Note that this directory is called clients/ largely for historical reasons. Early on in EdenFS development we used the term "client" to refer to a checkout. This is one of very few remaining locations where this old terminology is still used. Eventually it might be nice to rename this directory, but we would need to build some tooling to help migrate existing EdenFS state directories in order to do so.

clients/NAME/config.toml

Inside each checkout state directory the config.toml file contains some details about the checkout configuration. In particular, this includes information about the backing repository where source control data for this checkout can be found.

clients/NAME/SNAPSHOT

This file contains the ID of the source control commit that is currently checked out in this checkout.
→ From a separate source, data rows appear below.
MACE-MPA-0 (machine-learned potential) predicts that Zn5Hg2S5Se2 (space group R3m) (+0.8% (0001) biaxial strain) has an energy relative to the unstrained structure of 1.017 meV atom⁻¹ and an average in-plane stress (σ_xx + σ_yy)/2 (tensile > 0) of 0.874 GPa.
PET-MAD-S 1.6 (machine-learned potential) gives orthorhombic zinc germanium nitride (-1% uniaxial strain parallel to [001]) an energy relative to the unstrained structure of 1.256 meV atom⁻¹ and a uniaxial stress (+ tensile, − compressive) of -3.473 GPa.
SG4 predicts that Zn4Hg3Se3Te4 (space group R3m) (+2% biaxial strain in the (0001) plane) has an energy relative to the unstrained structure of 5.305 meV atom⁻¹ and an average in-plane stress (σ_xx + σ_yy)/2 (tensile > 0) of 1.524 GPa.
EAM (force field) gives Al6Ni5 (space group Immm) ((001)-plane biaxial strain: +2%, cell clamped out of plane) an energy relative to the unstrained structure of 10.11 meV atom⁻¹ and an average in-plane stress (σ_xx + σ_yy)/2 (tensile > 0) of 6.200 GPa.
PET-OMAD-S (machine-learned potential) gives akimotoite (magnesium metasilicate) (-3% uniaxial strain parallel to [1-100]) an energy relative to the unstrained structure of 9.382 meV atom⁻¹ and a uniaxial stress (+ tensile, − compressive) of -11.37 GPa.
MACE-MPA-0 (machine-learned potential) gives InPt6Ni (space group P4/mmm) (+2% (100) biaxial strain) an energy relative to the unstrained structure of 6.791 meV atom⁻¹ and an average in-plane stress (σ_xx + σ_yy)/2 (tensile > 0) of 3.301 GPa.
PBEsol gives Sc2MgGeN4 (space group I-42m) (-1% uniaxial strain parallel to [100]) an energy relative to the unstrained structure of 0.340 meV atom⁻¹ and a uniaxial stress (+ tensile, − compressive) of -0.764 GPa.
MACE-MPA-0+D3(BJ) (machine-learned potential) gives In2MgSiN4 (space group I-42m) (+1.6% (001) biaxial strain) an energy relative to the unstrained structure of 3.173 meV atom⁻¹ and an average in-plane stress (σ_xx + σ_yy)/2 (tensile > 0) of 2.394 GPa.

Each time a user checks out a different commit EdenFS will update this file.

clients/NAME/local/

This directory contains the overlay state for the checkout: information about files and directories that have been locally modified.

For files that have never been modified, EdenFS knows it can retrieve the file contents from source control. Therefore EdenFS normally only need to track a source control object ID that can be used to fetch the file contents. However, once a file has been modified locally there is no longer a source control object ID that can be used to fetch the file contents. Therefore EdenFS must store the full file contents, and it does so in this directory.

Files that have been locally modified are referred to as "materialized". Files are tracked in the overlay if and only if they are materialized.

The Privhelper Process

For the most part EdenFS runs as a normal, unprivileged process with the permissions of the user that started it. However, on Linux and Mac mounting and unmounting directories requires elevated privileges, and cannot be done by normal users.

In order to overcome this, EdenFS runs as a pair of processes on Linux and Mac: the main process running as the user, and a privileged helper process running with root privileges. The privileged helper process exists only to perform mount and unmount operations.

In order to start the privhelper process EdenFS must be started as root. This can either be done by installing EdenFS as setuid root, or by invoking EdenFS using sudo. Once EdenFS starts it immediately forks off the privileged helper process and then drops privileges. The main EdenFS process can then send mount and unmount requests to the privhelper process over a Unix domain socket pair.